SCREENEND equ 1536 * Last byte of screen memory.
savescreensub
pshs x,y,d * Save registers we will use.
ldx #SCREENSTART * X=Start of screen.
ldy #screenbuf * Y=Start of buffer.
saveloop
ldd ,x++ * Load D with 2 bytes at X, X=X+2.
std ,y++ * Store D at Y, Y=Y+2.
cmpx #SCREENEND * Compare X to SCREENEND.
blt saveloop * If X<=SCREENEND, GOTO saveloop.
puls x,y,d,pc * Resture used registers and return.
*rts
restorescreensub
pshs x,y,d * Save registers we will use.
ldx #screenbuf * X=Start of buffer.
ldy #SCREENSTART * Y=Start of screen.
restoreloop
ldd ,x++ * Load D with 2 bytes at X, X=X+2.
std ,y++ * Store D at Y, Y=Y+2.
cmpy #1535 * Compare Y to SCREENEND.
blt restoreloop * If Y<=SCREENEND, GOTO restoreloop.
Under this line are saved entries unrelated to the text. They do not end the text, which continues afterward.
the gas-phase dissociative electron attachment e⁻ + SiHFClBr → SiHFBr⁻ + Cl; CCSD(T)//ωB97X-D3(BJ) (remark: not checked against measurements); thermodynamic threshold (T = 0 K) 2.61 eV
SiH3N(C(CH3)(NCH3))(CH3) on a (10-15)-oriented Ru surface; r2SCAN+rVV10//rev-vdW-DF2 (remark: the same calculation in rev-vdW-DF2 missed its lab check on binding energies); harmonic free energy of adsorption at 10 Pa and 200 °C -3.69 eV; harmonic free energy of adsorption at 10 Pa and 300 °C -3.34 eV; harmonic free energy of adsorption at 10 Pa and 400 °C -3.00 eV
diamond cubic Si (Fd-3m), H at an interstitial site adjacent to Fe at an interstitial site, net spin 2 μB at charge +1 and 3 μB at charge 0, in a metastable form at charge +1; DFT-HSE06 (remark: such values missed their lab check); emission bandwidth at 0 K for electron capture by a center of charge +1 0.11 eV
alpha-quartz SiO2 (P3221), C at an interstitial site, in its lowest form at each charge; DFT-r2SCAN (remark: not checked against measurements); relaxation volume at charge -2, Fermi level at the top of the valence band 9.7 Å^3; V_rel (q = -2, E_F = CBM) -20.2 Å^3; rate of change of the formation energy with equibiaxial tensile strain in (001), charge -2, Fermi level at the top of the valence band -82 meV/%; strain sensitivity of the defect formation energy under [100] uniaxial tensile stress, signed minimum over orientations (q = -2, Fermi level at VBM) -69 meV/%; strain coefficient of the formation energy (tension positive) for uniaxial loading along [100] with free lateral relaxation, most positive over orientations, charge -2, Fermi level at E_V -11 meV/%
reactant complex of the gas-phase oxidative addition MoCp(CO)(NO) + Si2H6 → Mo(SiH3)2Cp(CO)(NO), singlet; PBE0-D3(BJ)//ωB97X-D3(BJ) (ωB97X-V for some structures) (remark: not checked against measurements); enthalpy relative to the separated reactants at 298 K -167.1 kJ/mol
4H-SiC (P63mc), Au on the Si site, on the hexagonal site of Si, net spin 3 μB at charge 0 and 2 μB at charge -1; HISS (remark: such values missed their lab check); emission bandwidth at 0 K for electron capture by a center of charge 0 0.31 eV; PL FWHM (0 K, hole capture, initial charge -1) 0.32 eV
β-Si3N4(0001) (NH2: 6.0 nm⁻², NH: 6.0 nm⁻²), etch step (*N)2(*NH)Si(OH) + H2O(g) → (*N)2Si(OH)2···*NH2 (H2O adding across the Si-N back bond (to *NH), with a neighbouring group of the surface as the proton's relay), 1.50 nm² cell; r2SCAN+rVV10; Si–O distance of the newly created bond at the product geometry 1.76 Å; length of the new N-H bond in the product (shorter of two) 1.02 Å; length of the new N-H bond in the product (longer of two) 1.03 Å
chain-C6 adsorbed on Al/Rh-terminated RhAl(110), chain-C6: a chain of bare carbon atoms; rev-vdW-DF2 (remark: this method missed its lab check); energy of formation from CH4(g) and H2(g) 11.44 eV
H_O (one H on an O site) in amorphous In-Ga-Zn oxide with In:Ga:Zn = 5:1:3, mean over sites; r2SCAN + transition-state theory (remark: a learned potential made the glass; not checked against measurements; in r2SCAN it would probably ionise first at some sites); common logarithm of the jump frequency in s⁻¹, lowest-barrier step from H on a metal to a hydroxyl group, charge +1, 100 °C -2.3; common logarithm of the jump frequency in s⁻¹, lowest-barrier step from H on a metal to a hydroxyl group, charge +1, 250 °C 2.1; common logarithm of the jump frequency in s⁻¹, lowest-barrier step from H on a metal to a hydroxyl group, charge +1, 400 °C 4.6
Si0.5Ge0.5(100)-2×1 surface with one hydrogen atom bonded to each end of every dimer, reaction Ge-H* + BCl3 → Ge-Cl* + BHCl2, 1.22 nm² cell; ωB97M-V//r2SCAN+rVV10 (remark: r2SCAN+rVV10 missed its lab check on barriers; one random arrangement of the alloy); activation energy E_a referenced to the adsorbed state 0.60 eV; apparent activation energy relative to the separated reactants 0.24 eV
elementary step HCOOH* → HCO* + OH* on Mo(110) at an O precoverage of 10.7 nm⁻², 1.12 nm² cell; rev-vdW-DF2 (remark: this method missed its lab check on clean surfaces' barriers; the layer rearranges into a lower form than its reference; the layer has a lower arrangement that the search missed; the barrier may be far too high, as the path may not begin at the reactant's lowest pose; counts from the reactant's rearranged layer; the top may be too high, as its layer is in a higher form than the reactant's); activation barrier relative to the adsorbed reactant 0.81 eV
Al_Ru at the Σ5 (310)[001] STGB of CsCl-type RuAl, substituting for Ru 1.7 Å from the boundary plane, one antisite atom per 0.84 nm²; DFT-r2SCAN (remark: not checked against measurements); E_seg vs. substitutional solute in bulk RuAl (E_seg < 0: segregation favored) 0.06 eV
gaseous NbBr2⁻, quintet, anion of: niobium dibromide; B2GP-PLYP-D3(BJ)//ωB97X-D3(BJ) (remark: the singlet is spin-contaminated, so the true gap may differ much; a ground state's spin is unsure); ΔE_elec(singlet − quintet) 0.42 eV
a Si dangling bond (backed by two C and one N) near the interface of nitrided SiO2 on 4H-SiC(11-20), 0.6 Å into the 4H-SiC from interface 2, total charge +1, reaction: Si-H + H in a bond of the channel → bare Si + H2; DFT-r2SCAN (remark: one path at one site in one model; the bonds that change differ from those named; the same calculation in HSE06 missed its lab check); barrier for the forward reaction 0.94 eV; reverse barrier 1.02 eV; energy change of the reaction (products minus reactants) -0.09 eV
gas-phase dissociative electron attachment e⁻ + SiH3(OEt) → SiH3⁻ + OEt; CCSD(T)//ωB97X-D3(BJ) (remark: not checked against measurements; a structure keeps a stray imaginary mode); thermodynamic threshold (T = 0 K) 3.36 eV
m-HfO2, H at an interstitial site adjacent to W on the Hf site, in its lowest form at each charge; DFT-HSE06 (remark: the supercell may bias an open shell's anisotropy; not checked against measurements); slope of the defect formation energy versus biaxial strain in the (001) plane (tensile positive) for charge state 0 -22 meV/%; dE_f/dε (uniaxial stress ∥ [100], tensile ε > 0, q = 0) 16 meV/%
first-order saddle point along the gas-phase oxidative-addition pathway from RuCl2(CO)2 + NH3 to RuH(NH2)Cl2(CO)2, singlet path; ωB97X-D3(BJ); magnitude of the imaginary wavenumber 890 1/cm; net Hirshfeld charge on the first reactant moiety -0.06 e
gas-phase dissociative electron attachment e⁻ + Nb(NtBu)Cl3 → Nb(NtBu)Cl2⁻ + Cl; ωB97M-V//ωB97X-D3(BJ) (remark: not checked against measurements; a ground state's spin is unsure); thermodynamic threshold (T = 0 K) 2.82 eV
atomic Si adsorbed on the Ca/Si-terminated (001) facet of CaSi (structure type CrB), ideal cut; DFT-r2SCAN (remark: this method missed its lab check on pure metals' adatoms; a lower path may exist; uses lower magnetic states in which it wasn't relaxed; this ideal face wouldn't be stable in equilibrium); migration energy E_m for motion across [100] 1.79 eV; diffusion activation energy Q = E_f + E_m across [100], stoichiometric crystal at 300 °C 2.02 eV
ferroelectric SrBi2Ta2O9, Sb on the Sr site; DD-RSH-CAM; ε(3+/+) − E_v 1.75 eV; E_c − ε(3+/+) 2.72 eV
HF attack on a B(OH)2-NHSiH3 cluster representing SiBN with B–N bond rupture in aqueous medium, 3 further explicit waters, etchant at 1 mol/L, associative path; ωB97M-V/SMD//B3LYP-D4 (remark: this method missed its lab check); Gibbs energy of activation at 25 °C taken as the largest increase from the reactants or any preceding minimum 72.1 kJ/mol; log10 of the pseudo-first-order Eyring rate constant per bond in s⁻¹ at 25 °C and 1 mol/L etchant 0.2; log k_2 (Eyring, per bond, k_2 in M⁻¹ s⁻¹, 25 °C, infinite dilution) 0.2
gaseous BH3(OMe2)⁻, doublet, in loosely held pieces, anion of: (dimethyl ether)trihydridoboron; ωB97X-D3(BJ) (remark: the ion is at best metastable); shortest B–H interatomic distance 1.214 Å; distance between the boron and oxygen atoms 4.463 Å
wurtzite ZnO(10-10) (initially clean) at a coverage of 8.9 HBr/nm², reaction HBr(g) → HBr(surface, split or whole), 1.34 nm² cell; HSE06//r2SCAN+rVV10 (remark: not checked against measurements; a rebuilt layer, which a real surface needn't reach); mean reaction energy between zero coverage and this coverage -1.72 eV; mean energy change of the reaction on going from 6.0 nm⁻² to this coverage -1.31 eV
wz-Al0.67Sc0.33N with a cation-site B concentration of 16.7%, (0001) film at +3% biaxial strain, one quasi-random Al24Sc16B8N48 cell, single domain; DFT-PBEsol (remark: the same calculation in r2SCAN+rVV10 missed its lab check); d33,f along the film normal 21.34 pm/V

{"formula": "non-crystalline SiCN hydrogenated to 39 at.% H (cell formula Si₃₆N₂₂C₂₈H₅₄)", "case": "reaction Si-CH3 + HF → Si-F + CH4 of one molecule with one Si-CH3 bond, at one 1.85 Å bond picked for a low product, with the attacked Si bonded to 2 N and 2 C, and the leaving C to 3 H and 1 Si at angles of 108°, 110° and 114° to the bond, at the transition state", "xc": "r2SCAN+rVV10", "remark": "the glass is a bond-switching model; the highest of 2 saddles", "net charge on the attacked Si by Bader partitioning [e]": 2.95, "q_Bader(leaving C) [e]": -0.53, "atoms-in-molecules (AIM) net charge of the molecule's fluorine [e]": -0.80, "QTAIM charge of the transferred H atom [e]": 0.27}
{"compound": "MoIr", "space_group": "Pnma, no. 62", "system": "[001] axis strained uniaxially by -3%", "method": "PBEsol", "DOS within ~0.4 eV of E_F [states/eV per atom]": 0.752, "strain energy E_s [meV/atom]": 20.30, "σ (uniaxial, tension positive) [GPa]": -14.73}
{"compound": "Ag3CuBr8", "space_group": "R-3m, no. 166", "system": "at 1 GPa", "method": "LDA", "DOS within ~0.4 eV of E_F [states/eV per atom]": 0.769}
{"compound": "Cu2ZnSiTe4", "space_group": "Aem2, no. 39", "method": "PBEsol", "DOS within ~0.4 eV of E_F [states/eV per atom]": 0.198}
{"compound": "Ba3Sr3Ir3Al2Ga", "space_group": "Cm, no. 8", "system": "[010] axis strained uniaxially by +0.8%", "method": "r2SCAN", "DOS within ~0.4 eV of E_F [states/eV per atom]": 0.771, "strain energy E_s [meV/atom]": 0.326, "σ (uniaxial, tension positive) [GPa]": 0.353}
{"compound": "Ni3P-type Ta3Ge", "system": "(001) biaxial strain, ε = +3%", "method": "BEEF-vdW", "DOS within ~0.4 eV of E_F [states/eV per atom]": 0.679}
{"compound": "LaRu12B6", "space_group": "R-3m, no. 166", "method": "PBEsol", "DOS within ~0.4 eV of E_F [states/eV per atom]": 0.738, "VRH shear modulus G [GPa]": 111.9, "VRH Young's modulus [GPa]": 294.8, "elastic stiffness coefficient c11 [GPa]": 420.3, "elastic stiffness coefficient c12 [GPa]": 202.7, "elastic stiffness coefficient c13 [GPa]": 190.1}
{"compound": "ZrTi3Co2Ni2Ge4", "space_group": "Pm", "method": "SOGGA11", "DOS within ~0.4 eV of E_F [states/eV per atom]": 0.755}
{"compound": "AuRuNiSi3", "space_group": "Pm, no. 6", "method": "rev-vdW-DF2", "DOS within ~0.4 eV of E_F [states/eV per atom]": 0.330}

delta3-MoN, (30-31) face
functional: r²SCAN
E_surf: 2.47 J m⁻²

HoIr₃ (space group Pm-3m, No. 221)
functional: PBEsol
volumetric mass density: 19.41 g/cm³
energy above the convex hull of competing phases: 176 meV atom⁻¹
DOS at the Fermi level: 1.09 per eV per atom

B₄₈C₂Mg₂Si (space group C222, No. 21), start: r²SCAN
functional: G0W0@r2SCAN
smallest direct quasiparticle gap from G0W0 on top of r2SCAN: 2.53 eV
energy difference between the lowest direct and fundamental quasiparticle gaps (G₀W₀, r²SCAN starting point): 0.17 eV

BNaO₄Si (space group P6₃, No. 173)
functional: r²SCAN
heat of formation: -2.72 eV/atom

CoSbO3 (space group P4/nmm)
functional: r2SCAN+U+rVV10
heat of formation: -1.22 eV/atom

AcCuO₂ (space group R-3m, No. 166)
functional: r2SCAN+rVV10
volumetric mass density: 6.84 g/cm³
energy above the convex hull of competing phases: 71 meV atom⁻¹
cohesion energy: 5.88 eV/atom

Au₅La₃Si₂ (space group P2₁/m, No. 11)
functional: r²SCAN
atomic volume: 23.2 A^3/atom

CrO₆Y₂ (space group C2/c, No. 15)
functional: r²SCAN
heat of formation: -3.01 eV/atom

O₅RuV (space group P-1, No. 2)
functional: r2SCAN+rVV10
magnetic moment per atom: 0.00 Bohr magnetons per atom

GaNiTe₂ (space group P3m1, No. 156)
functional: r2SCAN+rVV10
heat of formation: -0.28 eV/atom

IrNiO₆Sr₂ (space group C2/m, No. 12)
functional: r2SCAN+U
maximum magnetic moment on an individual atom: 1.69 μ_B
saturation magnetization: 0.00 T
energy of the lowest non-ferromagnetic order relative to the ferromagnetic state: -13 meV per magnetic atom

BCuS₂ (space group Pna2₁, No. 33)
functional: HSE06
calculated energy gap: 3.30 eV
lab value: BCuS2 (I-42d): optical gap = 3.61 eV (at an unstated temperature, by diffuse reflectance, on a powder)

B20 AlPt (space group P2₁3, No. 198)
functional: r²SCAN
heat of formation: -1.11 eV/atom
lab value: formation enthalpy = -47.95 kcal/mol (298 K)

AlB₂₃Si₅ (space group Cm, No. 8), (0 1 0) face
functional: r2SCAN+rVV10
E_surf: 2.55 J m⁻²

BaCo₂N₂ (space group I4/mcm, No. 140)
functional: r²SCAN
volumetric mass density: 5.73 g/cm³
energy above the convex hull of competing phases: 36 meV atom⁻¹
cohesion energy: 4.59 eV/atom
DOS at the Fermi level: 0.21 per eV per atom

C₂La₂Rh₃ (space group C2/m, No. 12)
functional: r²SCAN
volumetric mass density: 7.92 g/cm³
energy above the convex hull of competing phases: 193 meV atom⁻¹
cohesion energy: 6.01 eV/atom
DOS at the Fermi level: 0.75 per eV per atom

YFe2B2 (space group I4/mmm)
functional: PBEsol
magnetic moment per atom: 0.00 Bohr magnetons per atom

Ba₃P₄Y₂ (space group Pnnm, No. 58)
functional: r²SCAN
atomic volume: 33.0 A^3/atom

Bi2MoO5 (space group P21/c)
functional: r2SCAN+rVV10
magnetic moment per atom: 0.00 Bohr magnetons per atom

Cu₂O₄Ru (space group P-3m1, No. 164)
functional: r²SCAN
volumetric mass density: 6.65 g/cm³
energy above the convex hull of competing phases: 243 meV atom⁻¹
cohesion energy: 4.34 eV/atom
DOS at the Fermi level: 0.54 per eV per atom

Mg5B2 (space group P-6m2)
functional: r²SCAN
heat of formation: -0.06 eV/atom

CCoMg (space group P4₂/mmc, No. 131)
functional: r²SCAN
heat of formation: 0.30 eV/atom

PdCuC (space group P63/mmc)
functional: r²SCAN
atomic volume: 12.5 A^3/atom

O₄Pb₃Ti (space group R3m, No. 160)
functional: r2SCAN+U+rVV10
atomic volume: 17.7 A^3/atom

Ba3GaTiN4 (space group C2/c)
functional: r²SCAN
calculated energy gap: 1.16 eV

BaSr6Ta4V2O21 (space group C2)
functional: r²SCAN
atomic volume: 13.0 A^3/atom

AlCo₂Zn (space group Fm-3m, No. 225), double counting: fixed, bands: pbesol, kelvin: 600
functional: PBEsol+DMFT at 600 K with a fixed double counting
share of the density of states projected onto magnetic ions at the poorer gap edge in dynamical mean-field theory (0 if there is no gap or a wide band sets it): 0.00 %

Ag2ScSbO5 (space group P-1)
functional: r2SCAN+rVV10
volumetric mass density: 6.12 g/cm³
energy above the convex hull of competing phases: 77 meV atom⁻¹
cohesion energy: 4.79 eV/atom

L12 GeNi₃ (space group Pm-3m, No. 221)
functional: isotropic Eliashberg theory in PBEsol
isotropic Eliashberg T_c: 0.0 K

MoSi2O6 (space group C2/m)
functional: HSE06
calculated lowest direct bandgap: 1.62 eV

Co₂Se₅Y₂ (space group C2/m, No. 12)
functional: r2SCAN+rVV10
atomic volume: 25.4 A^3/atom

Ga₂S₄Zn (space group R3m, No. 160)
functional: r²SCAN
shear modulus: 23 GPa
modulus of elasticity: 60 GPa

DFT results

Compound & Symmetry & Method & Result \\
\hline
trigonal WNb$_2$S$_2$Te$_4$ & P3m1 & DFT-LDA & calculated bandgap 0.00 eV \\
rhombohedral RbBr$_3$ & R$\bar{3}$m & MACE-MPA-0 (machine-learned potential) & V/N 53.3 Å3/atom \\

When Co as a dilute alloying solute in rock-salt TiN (space group Fm-3m) is calculated with DFT (r2SCAN) (remark: it replaces Ti), the heat of solution at saturation is 0.94 eV, the change of volume is -0.6 Å³ per solute atom and the solute moment is 2.0 μB.
We ran r2SCAN with HSE06 band edges on zinc-site aluminum (Al_Zn) in ordered Mg0.25Zn0.75Se (space group P-43m) and found that its transition level above valence band (+1/0) is 2.61 eV and its transition level below conduction band (+1/0) is 0.03 eV.
We ran hybrid DFT (HSE06) on the carbon-nitrogen pair (C_O–N_O) in alpha-quartz SiO2 (space group P3221) and found that its net spin moment (charge +1) is 0 μB and its net spin moment (charge 0) is 1 μB.
When the (0001) surface plane of UCoGa (space group P-62m) (terminated by U3Co over Co2Ga3 and, on the other side, terminated by Co2Ga3 over U3Co) is calculated with DFT (r2SCAN), the mean surface energy is 1.88 J/m² and the mean tensile surface stress averaged over directions is 2.1 N/m.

{"formula": "KInS2", "sg": "R-3m", "xc": "PBE", "calculated minimum direct band gap [eV]": 1.966}
{"formula": "Cu2Te", "sg": "Fm-3m", "case": "at 6 GPa", "xc": "PET-OMat-S (machine-learned potential)", "lowest q = 0 optical phonon frequency ν_opt (minus sign if imaginary) [cm⁻¹]": 112.3}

puls x,y,d,pc * Resture used registers and return.
*rts
* This would go in your data area.
screenbuf rmb SCREENEND-SCREENSTART+1
end
There are two routines – savescreensub and restorescreensub – named that way just so I would know they are subroutines designed to be called by bsr/lbsr/jsr.
They make use of a 512-byte buffer (in the case of the CoCo’s 32×16 screen).
savescreensub will copy all the bytes currently on the text screen over to the buffer. restorescreensub will copy all the saved bytes in the buffer back to the screen.